So this is what I envisage:

1) Bees will learn to use 3D printers, but this is an evolutionary scenario they have been ready for some time;

2) The appearance of American-Western like outlaws who started selling Winchester rifles to Indians, an activity that was then prosecuted, but from a moral historical point of view it is certainly not condemnable. In the near future, these guys will provide super fractal beehives to bees from whom, if we think about it, how much honey have we stolen without giving them anything in return?
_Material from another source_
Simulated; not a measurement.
{"formula": "AgMgSn2Se4", "space_group": "P2/m", "property": "Mössbauer parameters", "of": {"nucleus": "119Sn"}, "method": {"name": "r²SCAN", "program": "dft", "known_error": "In our tests its isomer shifts missed 27 measured ones by 0.12 mm/s on average, and its splittings were typically a quarter off, and too large for tin(II)."}, "notes": ["The parameters are for atoms at rest. Velocities are for the γ ray of 23.87 keV. The splitting has the sign of eQVzz, for the excited level's tabulated quadrupole moment Q of −132 mb (Stone, IAEA, INDC(NDS)-0833, 2021). A site's number counts its element's sites in the structure's order.", "The isomer shift is against CaSnO₃ or SnO₂, from the density at the nucleus by a straight line that is fitted to the measured shifts of 27 sites. How well it ranks similar crystals hasn't been tested.", "Spin–orbit coupling is left out, which can move the gradients at and beside Sn. In our tests it moved some heavy elements' by next to nothing, and Bi's in Bi₂Se₃ by over half."], "structure": {"cell": {"a": 6.964, "b": 4.047, "c": 7.099, "beta": 109.31}, "sites": [["Ag", "1a", 0, 0, 0], ["Mg", "1f", 0, 0.5, 0.5], ["Sn", "1e", 0.5, 0.5, 0], ["Sn", "1g", 0.5, 0, 0.5], ["Se", "2m", 0.2308, 0, 0.7326], ["Se", "2n", 0.2365, 0.5, 0.2567]], "relaxed_in": "r²SCAN", "starting_structure": "a calculated one from the Alexandria database"}, "values": {"sites": {"Sn1": {"isomer_shift_mm_per_s": 3.89, "quadrupole_splitting_mm_per_s": -0.07, "Vzz_1e21_V_per_m2": 0.84, "asymmetry": 0.19, "Vzz_axis": "along a"}, "Sn2": {"isomer_shift_mm_per_s": 2.97, "quadrupole_splitting_mm_per_s": -0.04, "Vzz_1e21_V_per_m2": 0.44, "asymmetry": 0.21, "Vzz_axis": "at 82° to its shortest bond (to Se)"}}, "mean_isomer_shift_mm_per_s": 3.43}, "ground_state": {"method": "r²SCAN", "program": "dft", "energy_above_hull_meV_per_atom": 48, "magnetic_order": "none"}, "notes_on_the_results": {"notes": ["At Sn2, a coarser mesh of k-points changes the quadrupole splitting by 0.01 mm/s.", "By Löwdin's projections, Sn1's valence shell holds 1.92 s and 1.63 p electrons, of which the p orbital along the axis of Vzz holds 0.54 electrons, and the two across it 0.54 each on average; Sn2's valence shell holds 1.69 s and 1.88 p electrons, of which the p orbital along the axis of Vzz holds 0.62 electrons, and the two across it 0.63 each on average. These counts move charge from anions to cations, so they compare only between sites with like neighbours, and to about 0.03 electron. In our tests an imbalance of under 0.2 electron followed the gradient poorly. In a few test crystals an s electron was worth about +3.6 mm/s of shift, and a p electron −0.4."]}, "run_times": {"this_property": ["r²SCAN single point with electric field gradients, 2 runs (8 atoms): 16 s (1,008 k-points) and 28 s (2,000 k-points) on 16 vCPUs (AMD EPYC).", "r²SCAN single point (8 atoms, 432 k-points): 13 s on 16 vCPUs (AMD EPYC).", "Together these used 15 vCPU-minutes."]}}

And then we move on to moles. Their penchant for using 3D printers is culturally physiological. But in this case, printers can be used in a very dangerous way. Indeed, moles dig underground tunnels. A portion of these tunnels is located at 20-30 cm under the surface, but this a tiny portion, while 80% of tunnels can reach down to 10 m underground, a very hard job since we must bear in mind that all the soil dug must be removed. The use of 3D printers – we must remember that in the construction sector it is already producing interesting results – can cause a very efficient building reversal. Moles could just dig soil creating a space where they could use a printer, which, powered by the very dug soil, could build the entire tunnel structure. The problem is that moles can’t see, so by not perceiving the Escherian structure build by the printer, they could lose control of the project execution thus creating underground giant hollow and extremely fragile structures. Bearing in mind that moles are one of the least endangered animals, we are presented with a scenario where the planet could implode thus reducing its radius even by a third leading inevitably to the emission of soil into space. The planet’s mass would change, it would no longer be able to exert its gravitational force on the Moon and its orbit around the Sun could change dramatically and we could end up hitting Mars. Thus not everyone should be allowed to use 3D printers.